Appeal from a judgment of the Supreme Court (Lynch, J.), entered October 8, 2008 in Albany County, which granted petitioner's application, in a proceeding pursuant to CPLR article 78, to annul a determination of the Department of Correctional Services calculating petitioner's prison sentence.
Petitioner was sentenced in 1998 as a persistent violent felony offender to three concurrent prison terms of 25 years to life upon his conviction of burglary in the first degree, robbery in the first degree and robbery in the second degree. Neither the sentence and commitment order nor the sentencing minutes addressed the manner in which this sentence was to run relative to his prior undischarged prison terms. The Department of Correctional Services treated petitioner's 1998 sentence as running consecutively to his prior undischarged terms, prompting petitioner to commence this CPLR article 78 proceeding to challenge that calculation. Supreme Court annulled the sentencing computation and this appeal by respondents ensued.

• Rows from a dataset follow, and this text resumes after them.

{"formula": "ScPtP", "sg": "Pnma, no. 62", "xc": "ML-DFT-r2SCAN", "formation energy with spin-orbit coupling [eV/atom]": -1.4}
{"formula": "LaRu2Sn2", "sg": "I4/mmm", "xc": "ML-DFT-r2SCAN", "formation energy with spin-orbit coupling [eV/atom]": -0.5}
{"formula": "Ni2Zn2Ga", "sg": "P-3m1", "xc": "ML-DFT-r2SCAN", "formation energy with spin-orbit coupling [eV/atom]": -0.2}
{"formula": "Ba8PdZn4", "sg": "I4/mmm, no. 139", "xc": "ML-DFT-r2SCAN", "formation energy with spin-orbit coupling [eV/atom]": -0.2}
{"formula": "In12Ga10GeBi", "sg": "Cmmm, no. 65", "xc": "ML-DFT-r2SCAN", "formation energy with spin-orbit coupling [eV/atom]": 0.1}
{"formula": "Zr2Al6Sn", "sg": "C2/m", "xc": "ML-DFT-r2SCAN", "formation energy with spin-orbit coupling [eV/atom]": -0.3}
{"formula": "Sc6AuO3Br2", "sg": "P-3m1, no. 164", "xc": "ML-DFT-r2SCAN", "formation energy with spin-orbit coupling [eV/atom]": -2.1}
{"formula": "Mn2CrGa2Si4Sb6", "sg": "R3m, no. 160", "xc": "ML-DFT-r2SCAN", "formation energy with spin-orbit coupling [eV/atom]": 0.0}
{"formula": "Mn3Al2Ni3Ge4Pd6", "sg": "P-42m, no. 111", "xc": "ML-DFT-r2SCAN", "formation energy with spin-orbit coupling [eV/atom]": -0.4}
{"formula": "NbNi3P3", "sg": "P2_1/m, no. 11", "xc": "ML-r2SCAN+rVV10", "formation energy with spin-orbit coupling [eV/atom]": -0.6}
{"formula": "SrCuSi", "sg": "P2_13, no. 198", "xc": "ML-DFT-r2SCAN", "formation energy with spin-orbit coupling [eV/atom]": -0.4}
{"formula": "AgSn11Ge3Bi4", "sg": "P-62m, no. 189", "xc": "ML-DFT-r2SCAN", "formation energy with spin-orbit coupling [eV/atom]": 0.1}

Where a sentencing court is required by statute to impose a consecutive sentence, it is deemed to have imposed the consecutive sentence the law requires -- even in the absence of an express judicial pronouncement to that effect (see People ex rel. Gill v Greene, 12 NY3d 1, 4 , cert denied sub nom. Gill v Rock, ___ US ___, 130 S Ct 86 ; People ex rel. Young v Artus, 63 AD3d 1488, 1489 ; People ex rel. Lopez v Yelich, 63 AD3d 1433, 1434 ; People ex rel. Hunter v Yelich, 63 AD3d 1424, 1425 ). Petitioner was sentenced in 1998 as a persistent violent felony offender and, as such, was subject to the consecutive sentencing provisions of Penal Law § 70.25 (2-a). Accordingly, we discern no error in the computation of his sentence (see People ex rel. Taylor v Brown, 62 AD3d 1063, 1064 ). Supreme Court's judgment is, therefore, reversed, and the petition is dismissed.
Cardona, P.J., Spain, Lahtinen, Stein and McCarthy, JJ., concur.
ORDERED that the judgment is reversed, on the law, without costs, and petition dismissed.